Our attorneys help U.S. citizens and non-U.S. citizens who require estate planning for assets held overseas. We provide advice on the U.S. tax obligations of grantor, trust, and beneficiaries, as well as ensure U.S. creditor protection where appropriate.
We also tailor trusts to fit the beneficiaries’ and grantors' circumstances where such person(s) may reside outside of the United States. This advice can be appropriate for lifetime giving and estate planning. We also provide tailored advice on the U.S. exit tax to those U.S. citizens who may be considering expatriating from the United States.
We advise U.S. citizens who are married to non-U.S. citizens on the benefits of a qualified domestic trust (QDOT) should the noncitizen spouse survive the citizen spouse.

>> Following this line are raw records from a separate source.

DFT results

## rock-salt SrTe
r2SCAN+D3(BJ) results
ν (Hill average): 0.238
longitudinal wave velocity of the polycrystalline aggregate: 3.751 km s⁻¹
isotropic aggregate VS: 2.199 km s⁻¹
Debye characteristic temperature from elastic data: 217.8 K

## PtCo2NiSi4 (space group Pm)
PBE results
ΔEf: -0.6 eV per atom

## Sn2S3Se (space group #156)
PBE+D3(BJ) results
mean atomic volume: 22 Å³ per atom

## Hf2Sn2S3Se5, sheet
r²SCAN results
ionization potential (IP): 6.3 eV

## VW2NbS8 (space group Pmm2), -0.8% biaxial strain in the (010) plane
PBE+D3(BJ) results
distance from S to its farthest first-shell neighbor: 2.432 Å
ε⊥ (normal to the (010) plane): 0.198 %

## In6P5As (space group #21), +2% biaxial strain in the (001) plane
PET-OMAD-S (machine-learned potential) results
mean atomic volume: 26 Å³ per atom

## WMo (space group Cmmm), -2.4% biaxial strain in the (001) plane
LAK results
N(E) within ~0.2 eV of EF: 0.464 states/eV per atom
strain energy: 29.30 meV/atom
mean biaxial stress (tension positive): -12.59 GPa

## MoWO5 (space group #107)
LDA results
ΔEf: -2.2 eV per atom

## Li3AuI4 (space group I4/mmm)
PET-MAD-S 1.6 (machine-learned potential) results
K0: 26 GPa

## HgZn3S2Se2 (space group #156)
WC results
mean atomic volume: 22 Å³ per atom

## AlGaO3 (space group #161), -1% biaxial strain in the (11-20) plane
PBEsol results
strain energy: 2.724 meV/atom
mean biaxial stress (tension positive): -4.505 GPa

## WMoS4, atomically thin sheet
PBE+U results
remark: without LO-TO splitting
highest phonon wavenumber at q = 0 (without LO–TO splitting): 446 cm^-1

## ZrNb2TiSi4 (space group #25)
PBE results
ΔEf: -0.4 eV per atom

## NbNiAl2 (space group #225)
r²SCAN results
lowest Γ-point phonon frequency excluding acoustic modes (imaginary reported as negative): 144.4 cm^-1

## HfNbTi2O8 (space group #35), at 10 GPa
optB88-vdW results
maximum local spin moment: 0.214 μB

## WSTe (space group #160), +0.75% shear strain between [0001] and [1-100]
PBE+D3(BJ) results
computed direct gap Eg,dir: 1.653 eV

## Cr2F5 (space group #15), -2.25% uniaxial strain along [010], other dimensions held
PBE results
mean distance to the closest neighbouring atom: 1.932 Å
shortest Cr–X distance (X in the first shell): 1.908 Å
distance from Cr to its farthest first-shell neighbor: 1.987 Å

## MnP-type PdGe, +3.6% shear strain between [100] and [001]
PET-OMAD-S (machine-learned potential) results
strain energy: 4.990 meV/atom
tangential stress: 2.749 GPa

## Y2O3 (space group #60)
HSE06@PBE results
computed Eg: 6.2 eV
measured: Y2O3 (bixbyite, Ia-3): band gap 5.5 eV

## InGa2Al3N6 (space group #156), -1.6% biaxial strain in the (11-20) plane
MACE-MPA-0 (machine-learned potential) results
strain energy: 6.204 meV/atom
mean biaxial stress (tension positive): -5.249 GPa

## BiSb3Se6 (space group R3m)
PET-OMAD-S+D3(BJ) (machine-learned potential) results
ΔEf: -0.3 eV per atom

## Al4SeS3 (space group #187)
RPBE+D3 results
mean atomic volume: 23 Å³ per atom

## PdSi (space group #59), at 8 GPa
vdW-DF-cx results
N(E) within ~0.2 eV of EF: 0.244 states/eV per atom
mean carrier speed at the Fermi energy: 7.255 10⁵ m/s

## beta-FeB, +1% biaxial strain in the (001) plane
PBE results
magnetic moment per atom: 0.6 μB/atom
measured: unstrained FeB (Pnma): saturation moment per atom 0.56 μB (extrapolated to 0 K)

## W2NbMoGe2Si6 (space group #6), -1% biaxial strain in the (001) plane
PBEsol results
unit-cell parameter a: 6.422 Å
unit-cell edge length b: 3.202 Å
cell length c: 8.035 Å
mass density: 8.746 g/cm³
mean distance to the closest neighbouring atom: 2.607 Å
shortest W–X distance (X in the first shell): 2.594 Å

## zincospiroffite (Zn2Te3O8), +3% biaxial strain in the (001) plane
PBEsol results
electron effective mass: 1.08 m_0

## BaSnP2O8 (space group #12)
PBE results
remark: doubtful
hole effective mass (harmonic mean over directions): 2.395 m_0

## low kalsilite (KAlSiO4), -1% biaxial strain in the (11-20) plane
PBEsol results
hole effective mass (harmonic mean over directions): 1.967 m_0
strain energy: 1.664 meV/atom
mean biaxial stress (tension positive): -1.617 GPa

## Mo2MnFe (space group P4/mmm)
vdW-DF-C09 results
N(E) within ~0.2 eV of EF: 1.177 states/eV per atom
mean carrier speed at the Fermi energy: 2.534 10⁵ m/s
spin polarization around the Fermi energy: 18.76 %
maximum local spin moment: 1.862 μB

## InGaAl2O6 (space group #8), +1% biaxial strain in the (001) plane
LDA results
unit-cell parameter a: 11.47 Å
unit-cell edge length b: 3.014 Å
cell length c: 6.125 Å
mass density: 5.439 g/cm³
mean distance to the closest neighbouring atom: 1.866 Å
shortest O–X distance (X in the first shell): 1.744 Å

## BaSrRu2O6 (space group Imm2), at 5 GPa
rev-vdW-DF2 results
N(E) within ~0.2 eV of EF: 0.529 states/eV per atom
spin polarization around the Fermi energy: -3.74 %
maximum local spin moment: 1.106 μB

## Cs3Bi7Se12 (space group #8), -1% uniaxial strain along [100]
PBEsol results
unit-cell parameter a: 26.94 Å
unit-cell edge length b: 4.192 Å
cell length c: 13.19 Å
mass density: 6.552 g/cm³
mean distance to the closest neighbouring atom: 2.940 Å
shortest Se–X distance (X in the first shell): 2.787 Å
measured: Cs3Bi7Se12 (Cm): a = 27.733, b = 4.177, c = 13.286 Å (293 K, X-ray diffraction, on the paper's own axes)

U.S. residents are limited in what they can give to a noncitizen spouse free of estate tax, but a QDOT can preserve estate tax deferral when U.S. property passes to a non-citizen spouse. We also provide advice on the effects of the various U.S. estate and gift tax treaties in effect with countries around the world and on the U.S. taxation of noncitizens’ U.S. holdings and U.S. citizens’ holdings worldwide.
Our attorneys design and implement offshore trusts and corporate structures, and work extensively with local counsel in several offshore jurisdictions for clients with foreign assets and/or trusts. At a client’s death, these structures can serve to preserve wealth for future generations on the terms specified by the client, through minimizing or eliminating death tax liabilities and avoiding foreign forced heirship rules. These structures can also streamline the administration of the client’s estate by minimizing the burdensome filing obligations and uncertainty associated with multi-jurisdictional, international estate administration. Our clients include international investors, businesspersons and royal families with multi-jurisdictional assets that in some cases exceed several billion dollars.
Our attorneys are skilled in navigating the complex U.S. exit tax rules to determine whether such rules apply to a U.S. person who may be considering expatriation from the United States. Such taxes are separate and in addition to the ordinary taxes most people think about and are specific to those who are deemed “covered expatriates.” If applicable, a person would be subject to an immediate “mark to market” tax on his or her worldwide assets, as if those assets were sold for a fair market value (with some exceptions). We can advise clients as to whether the U.S. exit tax could apply and can suggest steps that might be taken to limit exposure to such tax.
We can assist clients in complying with U.S. tax filing obligations, including reporting of any foreign income and foreign financial accounts. Our attorneys are experienced in helping clients become compliant with their delinquent filings with respect to reporting foreign income and/or foreign assets, and can guide them through the various options available to them, under the IRS disclosure programs.